Daddy’s Study
A small room with a window to the world.
Daddy’s office was up the stairs in the small room to the left.
His office, created in the late 1950s to early 1960s, was usually called “the study.”
He made his own desk. High-grade plywood with a gray, wood-grain Formica desktop. The venerated desk rested on four mid-century modern screw-on legs. Google that leg style. You will see what I mean.
The desk faced two double-hung dormer windows that looked north over the backyard, the “orchard,” and into the forest.
A few hundred yards north, a small chapel sat above the river. Daddy began his married life as a rural missionary pastor at that chapel.
The study’s wooden shelves were full of books. Bibles and Bible commentaries. Books on theology, psychology, history, preaching, prayer, music, ecclesiology, and education. Devotionals. Classic literature. Novels. Adventure books. There was a file cabinet full of Bible study documents, church documents, and Christian education documents.
When I was a young boy, I studied the titles and the heft of all those books. I opened them and saw pages and pages of words. I was intimidated. Surely, these books are beyond me, I thought. Surely, they are for someone else.
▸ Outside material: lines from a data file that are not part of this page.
# Local structure and the atoms' vibrations: Zn3Ga8Co, polymorph F2 (part 2 of 2)

Zn3Ga8Co is treated as an alloy, with no charges.

## Ordering F2-567

The phonons are the learned potential's, from a supercell of 2544 atoms and a mesh of 10×6×6 wave vectors. Distances are those of its static structure, with no thermal expansion.

### Near contacts

Each row is a set of contacts that symmetry makes equal, in the first shell of its two elements. Two elements are listed if their shortest distance is within 1.25 times the larger of their nearest-neighbour distances. A shell ends at the widest gap in their distances that begins within 1.35 times the shortest. σ² is in Å². The last column is the share of the two atoms' separate motion at 300 K that their moving together removes.

| Pair | Length (Å) | In the primitive cell | σ² at 20 K | σ² at 100 K | σ² at 200 K | σ² at 300 K | σ² at 450 K | σ² at 600 K | Correlation |
| --- | --- | --- | --- | --- | --- | --- | --- | --- | --- |
| Zn–Co | 2.450 | 1 | 0.0024 | 0.0028 | 0.0039 | 0.0054 | 0.0078 | 0.0102 | 56% |
| Zn–Co | 2.486 | 1 | 0.0025 | 0.0029 | 0.0043 | 0.0059 | 0.0085 | 0.0112 | 52% |
| Zn–Co | 2.542 | 1 | 0.0028 | 0.0035 | 0.0053 | 0.0074 | 0.0108 | 0.0142 | 47% |
| Zn–Co | 2.545 | 1 | 0.0029 | 0.0037 | 0.0058 | 0.0083 | 0.0120 | 0.0159 | 47% |
| Zn–Co | 2.546 | 1 | 0.0029 | 0.0037 | 0.0058 | 0.0081 | 0.0119 | 0.0156 | 46% |
| Zn–Co | 2.554 | 1 | 0.0029 | 0.0037 | 0.0058 | 0.0082 | 0.0119 | 0.0158 | 47% |
| Zn–Co | 2.554 | 1 | 0.0028 | 0.0036 | 0.0055 | 0.0078 | 0.0113 | 0.0149 | 46% |
| Zn–Co | 2.563 | 1 | 0.0030 | 0.0039 | 0.0062 | 0.0087 | 0.0127 | 0.0168 | 45% |
| Zn–Co | 2.567 | 1 | 0.0030 | 0.0039 | 0.0062 | 0.0087 | 0.0127 | 0.0168 | 40% |
| Ga–Co | 2.339 | 1 | 0.0020 | 0.0022 | 0.0030 | 0.0040 | 0.0057 | 0.0074 | 65% |
| Ga–Co | 2.344 | 1 | 0.0021 | 0.0023 | 0.0031 | 0.0041 | 0.0058 | 0.0076 | 65% |
| Ga–Co | 2.362 | 1 | 0.0021 | 0.0024 | 0.0032 | 0.0043 | 0.0062 | 0.0081 | 63% |
| Ga–Co | 2.363 | 1 | 0.0021 | 0.0023 | 0.0032 | 0.0043 | 0.0061 | 0.0079 | 63% |
| Ga–Co | 2.364 | 1 | 0.0021 | 0.0024 | 0.0032 | 0.0043 | 0.0062 | 0.0081 | 62% |
| Ga–Co | 2.393 | 1 | 0.0022 | 0.0025 | 0.0036 | 0.0049 | 0.0070 | 0.0091 | 60% |
| Ga–Co | 2.402 | 1 | 0.0024 | 0.0028 | 0.0041 | 0.0056 | 0.0081 | 0.0107 | 57% |
| Ga–Co | 2.420 | 1 | 0.0025 | 0.0030 | 0.0045 | 0.0062 | 0.0090 | 0.0119 | 56% |
| Ga–Co | 2.421 | 1 | 0.0024 | 0.0029 | 0.0043 | 0.0060 | 0.0086 | 0.0113 | 57% |

12.8   0.464         0.336          0.237          0.96            1.07             0.072                    0 0.4 0.125
17     0.421         0.322          0.212          1.15            0.415            0.049                    0 0.4 0.125
21     0.413         0.286          0.196          0.96            0.454            0.053                    0 0.5 0.125
27.8   0.391         0.258          0.158          0.92            0.364            0.059                    0 0.4 0.875

Peaks in that Monte Carlo, polymorph S126
spins  peak of m's variance (K)  maximum of smoothed C (K)  its height (k_B a spin)
384    3.44                      13.7                       1.10
1080   6.63                      5.47                       1.07
3840   3.21                      11.1                       1.12
peak of m's variance for 8 sets of couplings drawn from the fit's errors, each cooled through half as many temperatures, 384 spins (K): 11.28, 21.54, 7.82, 18.36, 12.99, 29.39, 33.79, 25.9
their standard deviation (K): 9.19
m at the lowest temperature (2 K), from the smallest cell to the largest: 0.656, 0.562, 0.497
the largest cell's strongest wavevector at the 1 temperatures below the peak: 0 0.5 0.5 at 1
its highest m there: 0.497, too low to establish an order with one wavevector
m stays large well above the peak of its variance, so that peak may lie below the temperature at which the order is lost

The lowest order after its own relaxation in r²SCAN+U+D4, polymorph S126
state         atoms  volume (Å³ an atom)  space group  E (eV)        gap (eV)  moments (μB)
lowest order  35     14.142               P1           -79463.13041  0.215     O |m| 0.00 to 0.11 Pr +1.66,+1.80,+1.60



Our DFT code, the run with spin–orbit coupling, polymorph S126. Fully relativistic potentials give this energy a zero of its own.
  R²SCAN+U gives a shell that isn't half full too little orbital moment, in an f shell by several times, so its orbital and total
  moments here are unreliable
Magnetization: |M| = 4.9612 μB,  M = (+4.9612, -0.0023, +0.0027) μB
E sigma→0 (E₀):  -79334.585902 eV
--- Hubbard shell moments (per corrected site; Tr N in electrons; μ in μ_B) ---
  shell 0 (Pr): Tr N=2.1146  μ_S=(+1.7162, -0.0009, -0.0004)  μ_L=(-0.3669, +0.0049, +0.0091)  μ=(+1.3494, +0.0040, +0.0088)
  shell 1 (Pr): Tr N=2.1685  μ_S=(+1.8545, +0.0002, +0.0006)  μ_L=(-0.3489, -0.0158, -0.0064)  μ=(+1.5056, -0.0156, -0.0058)
  shell 2 (Pr): Tr N=2.0839  μ_S=(+1.6665, -0.0011, -0.0000)  μ_L=(-0.3736, +0.0084, +0.0046)  μ=(+1.2929, +0.0073, +0.0046)

Our DFT code, high-frequency dielectric response in HSE06, polymorph S126
The run gave no tensor, so it sets no share of exact exchange, and the final method is HSE06+D4.

DAV:  11    -0.499176009949E+03   -0.13168E-04   -0.32782E-04 16624   0.171E-01    0.549E-02
DAV:  12    -0.499176028502E+03   -0.18553E-04   -0.14397E-04 13680   0.150E-01    0.539E-02
DAV:  13    -0.499176024398E+03    0.41033E-05   -0.51480E-05 10232   0.945E-02
   1 F= -.49917602E+03 E0= -.49917602E+03  d E =-.222737E-46
  in kB      12.40360    12.41040    12.50477     0.01465     0.07438     0.05514
  external pressure =       12.44 kB  Pullay stress =        0.00 kB

S1 at 2 GPa, as DFT relaxed it:
C2; a 10.582, b 9.653, c 11.358, α 90.0, β 101.1, γ 90.0
K 4c 0.003 0.309 0.766
K 2a 0.000 0.702 0.000
Rb 2b 0.000 0.686 0.500
V 4c 0.799 0.589 0.735
V 4c 0.222 0.403 0.516
V 4c 0.223 0.590 0.764
V 4c 0.212 0.416 0.015
Ag 4c 0.015 0.913 0.736
Ag 2a 0.000 0.095 0.000
Au 2b 0.000 0.214 0.500
O 4c 0.859 0.491 0.868
O 4c 0.148 0.494 0.384
O 4c 0.163 0.479 0.638
O 4c 0.642 0.600 0.719
O 4c 0.376 0.425 0.540
O 4c 0.382 0.581 0.797
O 4c 0.176 0.749 0.731
O 4c 0.809 0.230 0.503
O 4c 0.867 0.743 0.756
O 4c 0.156 0.521 0.885
O 4c 0.841 0.257 0.015
O 4c 0.371 0.418 0.050
K has 7 or 8 O at 2.61–2.92 Å; Rb has 8 O at 2.74–2.97 Å; V has 4 O at 1.62–1.81 Å; Ag has 6 O at 2.28–2.50 Å; Au has 2 O at 2.03 Å.

VASP's OSZICAR for S1 at 2 GPa, and the stress from its OUTCAR, to which the script adds a correction for the finite basis (the Pulay stress):
       N       E                     dE             d eps       ncg     rms          rms(c)
DAV:   1    -0.499437650152E+03   -0.49944E+03   -0.81898E+00 11520   0.256E+01    0.132E+01
DAV:   2    -0.499738226300E+03   -0.30058E+00   -0.25188E+00 12088   0.285E+01    0.116E+01
DAV:   3    -0.499030189098E+03    0.70804E+00   -0.13447E+00 11496   0.223E+01    0.853E+00
DAV:   4    -0.499028757810E+03    0.14313E-02   -0.30003E-01 12288   0.684E+00    0.496E+00
DAV:   5    -0.498967769497E+03    0.60988E-01   -0.12698E-01 12304   0.616E+00    0.153E+00
DAV:   6    -0.498956387866E+03    0.11382E-01   -0.34232E-02 12176   0.252E+00    0.402E-01
DAV:   7    -0.498956592173E+03   -0.20431E-03   -0.10584E-02 12648   0.769E-01    0.538E-01
DAV:   8    -0.498956702268E+03   -0.11010E-03   -0.18476E-03 12560   0.380E-01    0.183E-01
DAV:   9    -0.498956760114E+03   -0.57846E-04   -0.69061E-04 12624   0.230E-01    0.132E-01
DAV:  10    -0.498956750653E+03    0.94615E-05   -0.31199E-04 12080   0.182E-01    0.593E-02
DAV:  11    -0.498956746645E+03    0.40083E-05   -0.12164E-04  9696   0.111E-01    0.400E-02
DAV:  12    -0.498956756563E+03   -0.99187E-05   -0.84150E-05  9040   0.867E-02
   1 F= -.49895676E+03 E0= -.49895676E+03  d E =-.216350E-50
  in kB      13.64018    14.01873    13.72312     0.00000    -0.00000    -0.11683
  external pressure =       13.79 kB  Pullay stress =        0.00 kB

AgAu3 at 2 GPa, as DFT relaxed it:
Pm-3m; a 4.078, b 4.078, c 4.078, α 90.0, β 90.0, γ 90.0
Ag 1b 0.500 0.500 0.500
Au 3d 0.500 0.000 0.000
Ag has 12 neighbours at 2.88 Å; Au has 12 neighbours at 2.88 Å.

VASP's OSZICAR for AgAu3 at 2 GPa, and the stress from its OUTCAR, to which the script adds a correction for the finite basis (the Pulay stress):
       N       E                     dE             d eps       ncg     rms          rms(c)
DAV:   1    -0.167381096745E+03   -0.16738E+03   -0.17713E+00  7312   0.157E+01    0.560E+00
DAV:   2    -0.167276258851E+03    0.10484E+00   -0.46660E-01  8528   0.131E+01    0.519E+00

One day, I found the little spiral-bound booklet that contained the words Daddy used at weddings and funerals. I remember reading the typed words “Dearly Beloved, We are gathered here . . .”
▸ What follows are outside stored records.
      1.62665     -3.37126     -4.91124        -0.001094      0.002577      0.003579
      1.62665     -3.37126    -10.66795        -0.001951     -0.017301      0.007362
      3.37126     -4.66915     -3.47205        -0.004429     -0.000665      0.001893
      3.37126     -4.66915     -9.22877         0.007840     -0.001011      0.009792
     -2.92454     -4.66915     -3.72384        -0.000680     -0.001184     -0.002190
     -2.92454     -4.66915     -9.48056        -0.008148     -0.001839     -0.053191
      1.62665     -9.66706     -5.16302        -0.000912     -0.000179     -0.000578
      1.62665     -9.66706    -10.91974        -0.006090     -0.007033     -0.094595
     -1.62665     -2.92454      0.59370        -0.001744     -0.001683     -0.004315
     -1.62665     -2.92454     -5.16302         0.001969      0.000516     -0.003349
      2.92454     -7.92245     -3.72384        -0.003650     -0.001042     -0.003245
      2.92454     -7.92245     -9.48056         0.006537      0.003531     -0.001028
      4.85569     -6.63994     -4.83006         0.001436     -0.003610     -0.008807
      4.85569     -6.63994    -10.58678         0.000778     -0.005615     -0.004219
     -0.34414     -4.85569     -0.51253        -0.009452      0.000471     -0.006206
     -0.34414     -4.85569     -6.26924        -0.004093      0.000169     -0.005432
      0.34414     -7.73591     -0.51253        -0.001259      0.001169     -0.015791
      0.34414     -7.73591     -6.26924         0.007058     -0.000364     -0.003425
     -4.85569     -5.95166      0.92665        -0.017615     -0.238332     -0.276788
     -4.85569     -5.95166     -4.83006        -0.000108      0.008304     -0.001236
      1.44011     -5.95166     -2.36583        -0.000601      0.005035      0.005394
      1.44011     -5.95166     -8.12255        -0.000393      0.004302      0.007832
      0.34414     -1.44011     -3.80501         0.003775      0.001603      0.009397
      0.34414     -1.44011     -9.56173         0.001041     -0.004008      0.008640
     -0.34414    -11.15149     -3.80501         0.004891     -0.000270      0.014792
     -0.34414    -11.15149     -9.56173        -0.016481     -0.000183      0.002536
     -1.44011     -6.63994     -2.36583         0.000137     -0.006363      0.005529
     -1.44011     -6.63994     -8.12255         0.000508     -0.004836      0.004817
     -1.45136     -2.86082     -1.98463         0.000020      0.002967     -0.003922
     -1.45136     -2.86082     -7.74135         0.002049      0.005295     -0.001566
     -2.86082     -4.84444     -0.54545        -0.013671     -0.000632     -0.007951
     -2.86082     -4.84444     -6.30217         0.009737     -0.000830      0.003205
      2.86082     -7.74716     -6.30217        -0.004552      0.000408     -0.001333
      2.86082     -7.74716    -12.05889         0.001838      0.001860     -0.012506
      1.45136     -9.73078     -1.98463        -0.015985      0.241276     -0.285152
      1.45136     -9.73078     -7.74135        -0.000362     -0.006236      0.001034
      1.45136     -3.43498     -2.33291        -0.001080     -0.003380      0.002918
      1.45136     -3.43498     -8.08962        -0.000923     -0.003886      0.004873
     -3.43498     -7.74716     -0.89373        -0.002069      0.002704      0.006809
     -3.43498     -7.74716     -6.65044        -0.000022     -0.002908      0.006520
      3.43498     -4.84444     -6.65044         0.005751     -0.000546      0.002725
      3.43498     -4.84444    -12.40716         0.003671     -0.000586      0.001390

I did eventually begin to read the books in the study.
One book that particularly fascinated me was a thick old textbook from my mother’s college days. Abnormal Psychology & Life was the title. It was amusing to imagine my twenty-something mother back in college in downtown Chicago, dutifully reading her weird psychology text. For a time, this book inspired me to consider psychology as a profession. I even picked out my grad school: Rosemead School of Psychology in California. I did not become a psychologist, but I did discover that the human mind is a fascinating mystery, and I eventually discovered what my personality type was, at least according to the Myers-Briggs Type Indicator (MBTI). That answered a lot of questions, ha-ha.
Daddy’s study was a place to spend many hours with books: imagination and the world of reality.
I have more than once thought that I should have spent more of my youth reading those books in the study and less time sitting in a school desk, chatting with classmates about nonsense.
The study included more than books and papers. In the study closet was a small metal box. I took it out once in a while and examined its contents. Inside were some of Daddy’s U.S. Army artifacts and other mementoes from his life before marriage and family. His military medals and patches. Some old photos. Wooden ink stamps. Small wood carvings of horses. A small chain, with links all carved from wood.
There was marvel and wonder in the study. And who was this man who studied here? Scholar, preacher, pastor, singer, carpenter, entrepreneur, farmer, father.
The study is gone, but the empty room remains. Daddy is gone, but his legacy remains.